With many minigames to unlock and play through, the game can be replayed over and over again. There are in-game local leaderboards and multiple game modes. As it is with most minigame collections, the goal is to make something that people will want to play in brief spurts over and over again, and if my nephew is any indication they have succeeded here with doing so.

Since it is the fourth game in the series, you can’t really say it is the most original game, but the ways that they’ve managed to stretch out the use of the floor mat peripheral deserves to be applauded. Even though the game felt a little too easy for me, I think the younger players would really enjoy this title.

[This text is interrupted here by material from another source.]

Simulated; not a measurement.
{"formula": "NbCoAs", "space_group": "Pnma", "property": "electric field gradients and quadrupole couplings", "method": {"name": "r²SCAN", "program": "dft", "known_error": "In our tests on 74 crystals, none a known magnet or with a U, 83 quadrupole couplings lay typically 10% from the measured ones, but small ones can be far off, and in four salts with nearly degenerate d orbitals Fe's Mössbauer splittings were mostly 1.6 to 3 times too large."}, "notes": ["The gradients are for atoms at rest. Vzz is the tensor's principal value of largest size. A coupling is the size of eQVzz/h, for the isotope's tabulated quadrupole moment Q (Stone, IAEA, INDC(NDS)-0833, 2021).", "The gradients are those of the magnetic state, whose order, uneven filling of the orbitals or slight distortion can give a site a gradient or an asymmetry that the structure's symmetry forbids. Where it makes a site's atoms differ, the largest is given. An NQR line leaves out the hyperfine field of that order, which would split it.", "The remaining notes are on the crystal's structure and ground state.", "r²SCAN puts the magnetic metals Cr, Fe and Co too low in energy beside many of their compounds, so one that has been made can seem unstable, most of all where that element is among its competing phases.", "r²SCAN can give a metal moments that are too large, or that the real one lacks, and can choose the wrong order."], "caution": "Some of these results are doubtful; see the notes after them.", "values": {"sites": {"Nb": {"Vzz_1e21_V_per_m2": -3.74, "asymmetry": 0.99, "isotope": "93Nb", "quadrupole_coupling_size_MHz": 28.9, "highest_NQR_line_MHz": 4.42}, "Co": {"Vzz_1e21_V_per_m2": 1.42, "asymmetry": 0.56, "isotope": "59Co", "quadrupole_coupling_size_MHz": 14.4, "highest_NQR_line_MHz": 2.98}, "As": {"Vzz_1e21_V_per_m2": 3.76, "asymmetry": 0.12, "Vzz_axis": "towards a neighbouring Co", "isotope": "75As", "quadrupole_coupling_size_MHz": 28.3, "highest_NQR_line_MHz": 14.2}}}, "structure": {"cell": {"a": 6.302, "b": 3.715, "c": 7.139}, "sites": [["Nb", "4c", 0.02, 0.25, 0.1712], ["Co", "4c", 0.1462, 0.25, 0.5659], ["As", "4c", 0.28, 0.25, 0.8793]], "relaxed_in": "r²SCAN", "starting_structure": "a calculated one from the Materials Project"}, "ground_state": {"method": "r²SCAN", "program": "dft", "energy_above_hull_meV_per_atom": 32, "magnetic_order": "ferromagnetic"}, "notes_on_the_results": {"notes": ["Among the atoms of As, Vzz lies along 2 different directions.", "By Löwdin's projections, As's p orbital along the axis of Vzz holds 1.23 electrons, and the two across it 1.26 each on average. These counts move charge from anions to cations, so they compare only between sites with like neighbours, and to about 0.03 electron. In our tests an imbalance of under 0.2 electron followed the gradient poorly.", "At Nb and Co, a coarser mesh of k-points may change the gradient by up to a quarter, or by 0.04 × 10²¹ V/m² where it is small.", "Where the asymmetry is near 1, Vzz's sign and axis say little."]}, "run_times": {"this_property": ["r²SCAN single point with electric field gradients, 2 runs (12 atoms, spin-polarised): 49 s (540 k-points) and 79 s (1,120 k-points) on 16 vCPUs (AMD EPYC).", "r²SCAN single point (12 atoms, 528 k-points, spin-polarised): 58 s on 16 vCPUs (AMD EPYC).", "Together these used 50 vCPU-minutes."]}}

I should also mention that after years of abuse, storage, and then taking it out again and letting a younger family member stomp on it, and having my pets mess with it, the floor mat for the Active Life games still works. It really is a solid peripheral device and I’m glad to see that they are trying to get as much use out of it as possible. As I said in my last review, it is worth looking into solutions to get the mat to stick to the floor, whether that be Velcro strips or otherwise, since the mat tends to slide around a little. The mat is also not very large, and if you try to play multiplayer with adults be prepared to hip check and elbow each other (both intentionally and not).

The Scores
Modes: Enjoyable
Graphics: Decent
Audio: Decent
Controls: Very Good
Replayability: Good
Balance: Decent
Originality: Mediocre
Addictiveness: Decent
Appeal Factor: Decent
Miscellaneous: Great
Final Score: Decent Game

Short Attention Span Summary:
While this game might not interest an older demographic, if you have younger children and are looking for a fun and simple game for them to enjoy that requires them be slightly more active than your average game, Active Life: Magical Carnival is what you are looking for. But please, don’t buy this if you live in an apartment with thin floors unless you want your neighbor to hate you.